This Washington Post article by Peter Wallsten and Krissah Thompson reminds once again of the limits of race-neutrality, this time in American politics. The point here is quite simple and not at all novel, where groups are positioned unequally in society "neutral" public policies will impact different groups differently. Depending upon the policy, it might improve the position of some groups, worsen the position of other groups, and have a truly neutral impact on some other groups. Everybody understands this basic point, which is why all interest groups seek group-specific benefits and not neutral-measures.
This is also why the Obama position that he is the President of the whole country and not just African Americans never made any sense. You can't ask me to vote for you but then ask me not to ask you for anything specific to my needs. That is not consent of the governed. There are limits to group-specific measures (moral, constitutional, political, etc.). So, the point here is not that group-specific must always trump group-neutrality, but the public position of the Obama administration, no race-specific measures (or as Wallsten and Thompson put it, "race-avoidance strategy") was extreme. In practice the Obama administration was willing to be race-specific as long as it could do so with little attention and visibility.

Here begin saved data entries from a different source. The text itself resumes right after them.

First-principles data

formula & space group & system & functional & remark & E$_{f}$ [eV per atom] & experiment \\
\hline
beryllium cadmium selenide BeCd$_{3}$Se$_{4}$ & P$\bar{4}$3m, no. 215 & - & LAK & - & -0.8 & - \\
barium calcium cadmium arsenide BaCaCdAs$_{2}$ & Cmc2$_{1}$, no. 36 & - & DFT-PBEsol & - & -1.0 & - \\
Pb2SnS2Se & P-3m1 & - & DFT (LDA) & doubtful: it includes the strain energy of another functional's geometry & -0.5 & - \\
Ni$_{8}$SiGe$_{7}$ & R3, no. 146 & - & PET-OMat-S (machine-learned potential) & - & -0.2 & - \\
In6AlGaAs2Sb6 & Cm & - & DFT-PBEsol & - & -0.1 & - \\
Sb$_{2}$Te$_{5}$ & C2/m, no. 12 & free-standing 2D crystal, 1-layer slab & rVV10 & - & 0.2 & - \\
titanium copper silicide Ti$_{3}$Cu$_{4}$Si$_{4}$ & Immm, no. 71 & - & SOGGA11 & doubtful: it includes the strain energy of another functional's geometry & -0.3 & - \\
In3Ag5 & Amm2 & - & r²SCAN+SOC & doubtful: it includes the strain energy of another functional's geometry & 0.0 & - \\
AlAsSiS & P3m1, no. 156 & - & r²SCAN+D4+SOC & - & -0.6 & - \\
thallium copper zirconium selenide TlCuZrSe$_{3}$ & Cmcm, no. 63 & - & r²SCAN+rVV10+SOC & doubtful: it includes the strain energy of another functional's geometry & -1.0 & - \\
lithium silver oxide Li$_{3}$Ag$_{2}$O$_{4}$ & C2/m, no. 12 & - & AM05 & - & -1.1 & - \\
NaPSe$_{3}$ & P$\bar{1}$, no. 2 & - & DFT-PBEsol & - & -0.4 & - \\
Mn$_{2}$MoWPt$_{2}$Ni$_{2}$ & Fmmm, no. 69 & - & vdW-DF2 & doubtful: it includes the strain energy of another functional's geometry & 0.0 & - \\
Co-Ni-Ag compound CoNi$_{4}$Ag$_{3}$ & Cmmm, no. 65 & - & DFT (LDA) & - & 0.3 & - \\
mercury selenide HgSe & Pmn2$_{1}$, no. 31 & - & PBEsol+D3(BJ) & doubtful: it includes the strain energy of another functional's geometry & 0.0 & HgSe (F-43m): formation enthalpy = -59.5 kJ/mol (298 K) \\
magnesium nickel telluride MgNi$_{2}$Te$_{3}$ & P6$_{3}$22, no. 182 & - & DFT-PBEsol & - & -0.2 & - \\
lanthanum indium germanide La$_{6}$InGe$_{2}$ & P$\bar{6}$2m, no. 189 & - & PET-OMAD-S (machine-learned potential) & - & -0.6 & - \\
Ba-Sr compound Ba$_{3}$Sr & Cmcm, no. 63 & - & DFT-r2SCAN & - & 0.0 & - \\
LuH$_{2}$Br & R$\bar{3}$m, no. 166 & - & rev-vdW-DF2 & doubtful: it includes the strain energy of another functional's geometry & -1.2 & - \\
silver bismuth telluride Ag$_{5}$BiTe$_{6}$ & C2/m, no. 12 & - & SCAN+rVV10 & doubtful: it includes the strain energy of another functional's geometry & 0.0 & - \\
MgAg$_{2}$SiS$_{4}$ & I$\bar{4}$2m, no. 121 & - & MACE-MPA-0+D3(BJ) (machine-learned potential) & - & -0.7 & - \\
Sn$_{2}$STe & Pmc2$_{1}$, no. 26 & - & SCAN+rVV10 & - & -0.3 & - \\
Pt$_{2}$GeBi & Pbcm, no. 57 & - & PET-MAD-S 1.6 (machine-learned potential) & - & -0.4 & - \\
Pt3Sb2 & Ibam & - & DFT-HSE06 & doubtful: it includes the strain energy of another functional's geometry & -0.5 & - \\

DFT results

When RuIr6 (space group C2/m) is calculated with DFT-PBEsol, the mean atomic volume is 14 Å^3/atom.
We ran DFT-r2SCAN on ordered Mg<sub>0.5</sub>Zn<sub>0.5</sub>O (space group No. 166) and found that its mean atomic volume is 10 Å^3/atom.
When ordered Cs<sub>0.25</sub>Rb<sub>0.75</sub>Au (space group No. 229) is calculated with DFT (LDA), the mean atomic volume is 31 Å^3/atom.
When spinel CdO<sub>4</sub>Rh<sub>2</sub> is calculated with DFT-r2SCAN, the mean atomic volume is 12 Å^3/atom.
When Cs<sub>2</sub>I<sub>4</sub>InTl (space group No. 10) is calculated with PET-OMAD-S (machine-learned potential), the mean atomic volume is 47 Å^3/atom.
We ran SevenNet-0 (machine-learned potential) on AlMn<sub>2</sub>Sb (space group No. 4) and found that its mean atomic volume is 15 Å^3/atom.
We ran SevenNet-l3i5 (machine-learned potential) on RuCoAl2 (space group P4/mmm) and found that its mean atomic volume is 13 Å^3/atom.
We ran DFT-PBEsol on Pt10In2AsP (space group Pmmm) and found that its mean atomic volume is 16 Å^3/atom.
When Li<sub>2</sub>N<sub>4</sub>Na<sub>2</sub>NbSc (space group No. 6) is calculated with DFT-PBEsol, the mean atomic volume is 12 Å^3/atom.
We ran DFT-PBE on CdPt<sub>2</sub>Sn (space group No. 187) and found that its mean atomic volume is 21 Å^3/atom.
When GeMgP<sub>2</sub> (space group No. 122) is calculated with vdW-DF-cx, the mean atomic volume is 23 Å^3/atom.
We ran PET-OMat-S+D3(BJ) (machine-learned potential) on Cl<sub>3</sub>Ga (space group No. 12) and found that its mean atomic volume is 23 Å^3/atom.
When CdMgO<sub>3</sub>Zn (space group No. 156) is calculated with SevenNet-l3i5 (machine-learned potential), the mean atomic volume is 11 Å^3/atom.
We ran DFT-PBE on Co3Cu2AgSn2 (space group Pmm2) (remark: doubtful) and found that its mean atomic volume is 15 Å^3/atom.
We ran SevenNet-l3i5 (machine-learned potential) on Ca<sub>3</sub>Hf<sub>4</sub>O<sub>12</sub>Sn (space group No. 204) and found that its mean atomic volume is 13 Å^3/atom.
We ran DFT (LDA) on AsGa<sub>4</sub>In<sub>2</sub>P<sub>5</sub> (space group No. 8) and found that its mean atomic volume is 22 Å^3/atom.
We ran MACE-MPA-0 (machine-learned potential) on double perovskite AgBr<sub>6</sub>Cs<sub>2</sub>In and found that its mean atomic volume is 36 Å^3/atom.
When Al<sub>3</sub>FeNi<sub>2</sub> (space group No. 164) is calculated with DFT-PBEsol, the mean atomic volume is 12 Å^3/atom.
When Mo<sub>2</sub>Sn<sub>6</sub>W (space group No. 21) is calculated with PET-OMAD-S (machine-learned potential), the mean atomic volume is 19 Å^3/atom.
We ran EAM (force field) on Au and found that its mean atomic volume is 17 Å^3/atom. In experiments on Au (Fm-3m), the volume is 16.88 Å³/atom (293 K, diffraction).
We ran DFT-PBEsol on AlN<sub>4</sub>Sc<sub>2</sub>Y (space group No. 8) and found that its mean atomic volume is 11 Å^3/atom.
When HfO<sub>4</sub>Si (space group No. 65) is calculated with MACE-MPA-0 (machine-learned potential), the mean atomic volume is 10 Å^3/atom. Measurements on HfO4Si (I41/amd) find a volume of 10.73 Å³/atom (diffraction).
We ran DFT-PBEsol on Al<sub>2</sub>As<sub>3</sub>GaIn<sub>2</sub>P<sub>2</sub> (space group No. 6) and found that its mean atomic volume is 24 Å^3/atom.
When CSi<sub>3</sub>Sn<sub>2</sub> (space group No. 44) is calculated with PET-OMat-S (machine-learned potential), the mean atomic volume is 21 Å^3/atom.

Simulation summary

formula  symmetry  case  functional  remark  largest atomic spin magnetic moment [Bohr magnetons]
Mn2AsPSe6  -  free-standing 2D crystal  PBEsol  -  3.642
cupric chromate  -  free-standing 2D crystal  RPBE  doubtful  0.426
EuSrO2  P2/m  -  HSE06  -  6.761
NiVAsO6  Cc  -  RPBE  -  1.546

Simulation summary

Li on Zn's site next to Sn on In's site in InGaZnO4 in P2/m (Ga and Zn ordered in rows, charge 0, on the In site with 6 O at 2.17 to 2.23 Å, atom: O with 1 Li at 2.00 Å, 1 Sn at 2.05 Å and 2 In at 2.16 to 2.18 Å, 2.0 Å from the defect) was studied in HSE06 ΔSCF on r2SCAN geometries (remark: such values missed their lab check), where its O 1s core-level shift relative to the same site in the perfect crystal equals 0.05 eV and its O 1s BE shift referenced to the mean over O sites in the pristine host equals -0.19 eV.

RPBE predicts that Cd2SeTe in R3m has an atomic volume of 34.1 Å3/atom.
DFT results

We ran LDA (VWN) on a two-dimensional structure of PbSnSe$_{3}$ and found that its density of states within about 0.2 eV of the Fermi level is 0.375 states/eV per atom.
When Bi$_{2}$Sb$_{2}$SeTe$_{5}$ [Cm] is calculated with PBE+D3(BJ), the volume is 31.6 Å³/atom.
We ran DFT-HSE06 on BaSr$_{2}$Ti$_{3}$O$_{9}$ [P4/mmm] and found that its calculated band gap is 3.27 eV.
When PtNiAl$_{2}$ [P2$_{1}$] (+1.6% biaxial strain in the (010) plane) is calculated with DFT-PBEsol, the lattice constant a is 4.802 Å, the lattice constant b is 4.702 Å, the lattice constant c is 4.807 Å, the density is 9.416 g/cm³, the mean distance to the nearest neighbour is 2.473 Å and the shortest distance from Pt to its first shell of neighbours is 2.503 Å.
DFT results

We ran PBE on trigonal LiScZn$_{2}$Si$_{2}$ (P$\bar{3}$m1) (remark: metallic, and in good metals electrons carry most of the heat) and found that its mean sound velocity (Debye average) is 3.77 km/s, its maximum sound velocity over all directions is 6.61 km/s, its minimum sound velocity over all directions is 3.00 km/s, its characteristic acoustic impedance of the polycrystalline material is 24.2 MRayl and its minimum lattice thermal conductivity at 300 K (Cahill model) is 0.98 W/mK.

We ran r²SCAN+rVV10 on orthorhombic potassium lead chloride (KPb$_{2}$Cl$_{5}$) (Cmmm) and found that its E$_{f}$ is -1.6 eV atom⁻¹.

When tetragonal Pu$_{3}$Ru$_{2}$Hg (P4/mmm) is calculated with PBE, the density is 14.58 g/cc, the decomposition energy (negative if stable) is 2 meV atom⁻¹, the cohesive energy is 4.12 eV atom⁻¹ and the Fermi-level density of states is 2.61 per eV per atom.

We ran r²SCAN on rhombohedral La$_{2}$MgRuO$_{6}$ (R$\bar{3}$) and found that its calculated energy band gap is 0.4 eV.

r²SCAN predicts that YAgSe2 (P-421m) has an a of 6.780 Å, a cell parameter along the c axis of 4.282 Å, a D_calc of 5.984 g/cm3 and an average nearest-neighbour interatomic distance of 2.749 Å. As measured, YAgSe2 (orthorhombic, AgErSe2 type, P212121) has a density of 5.79 g/cm³ (X-ray density).
rSCAN gives TiAlB4 (P6/mmm) (1/1 superlattice) a ΔE_f of -0.53 eV per atom.
BLYP predicts that Ti3MoIr2 (Cmmm) has a ΔE_f of -0.80 eV per atom.
LDA (VWN) gives Pt2Co3 (R-3m) a magnetization M of 1.16 Bohr magnetons per atom.
r²SCAN predicts that SrIrCoB2 (I-4m2) has a ΔE_f of -0.47 eV per atom.
r2SCAN+D3(BJ)-ATM predicts that BaHfSb2O8 (C2/m) (remark: without LO-TO splitting) has a maximum zone-center phonon frequency (no LO-TO splitting) of 860 1/cm.
r2SCAN+SOC gives LaAl2Sb (P4/mmm) an electronic density of states near the Fermi level (within about 0.2 eV) of 0.458 states/eV per atom.
r²SCAN gives Rh7Pt (Fm-3m) a ΔE_f of -0.01 eV per atom.
GGA-PBEsol gives Ba2RhPd (R3m) (uniaxially strained by +0.75% along [1-100]) a cell volume per atom of 35.8 A^3/atom.
rVV10 gives ZrIBr2 (Ama2) a bulk elastic modulus of 18 GPa.
GGA-PBEsol predicts that Cd2Zn3S3Se2 (Imm2) (+3% equibiaxial strain in (010), other strain components zero) (remark: doubtful) has a ⟨ε_∞⟩ of 6.993 and a long-wavelength index of refraction (isotropic average) of 2.644.
HSE predicts that TiPt4Al3 (I4/mmm) has a ΔE_f of -1.11 eV per atom.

First-principles data

PBEsol gives Ga3P2As (P-4m2) a ΔH_f of -0.4 eV per atom.

HSE06 gives MgCu2SiS4 (Pc) a ΔH_f of -0.9 eV per atom.

HSE06 predicts that Ca2BN2H (R-3m) has a ΔH_f of -1.0 eV per atom.

WC predicts that SrInClBr2 (P21/m) (remark: doubtful: it includes the strain energy of another functional's geometry) has a ΔH_f of -1.7 eV per atom.

HSE06 gives Mo3NbTa (I4mm) a ΔH_f of -0.2 eV per atom.

r2SCAN+D3(BJ) predicts that ZnPSe2S (P-1) has a ΔH_f of -0.5 eV per atom.

RPA@r2SCAN gives InHgCl (F-43m) a ΔH_f of -0.5 eV per atom.

HSE06 predicts that Ga3NiSc3Si2 (P-62m) (remark: doubtful: it includes the strain energy of another functional's geometry) has a ΔH_f of -0.7 eV per atom.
{"compound": "CsPbClBr₂", "space_group": "P4/mmm, #123", "method": "DFT (PBE)", "Voigt–Reuss–Hill shear modulus [GPa]": 8.50, "VRH-averaged elastic modulus E [GPa]": 22.30, "single-crystal elastic constant C11 [GPa]": 44.05, "single-crystal elastic constant C12 [GPa]": 6.65, "single-crystal elastic constant C13 [GPa]": 7.35}
{"compound": "RhPtCo3Al10", "space_group": "Pm", "method": "DFT (PBEsol)", "cell volume per atom [Å³/atom]": 15.6}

The truth is that race-neutral public policy measures--the idea that a rising tide will lift all boats, as a universal strategy, will not work for the black community. We're not all in the same lake. It might marginally improve the black community's position in some contexts, but it will always leave them quite vulnerable at best.
So, here are two questions: (a) will the Obama administration offer specific race-based public policy measures aimed directly at improving the position of the black and latino communities? (b) will those communities settle for less for the symbolic benefits of reelecting the first black president?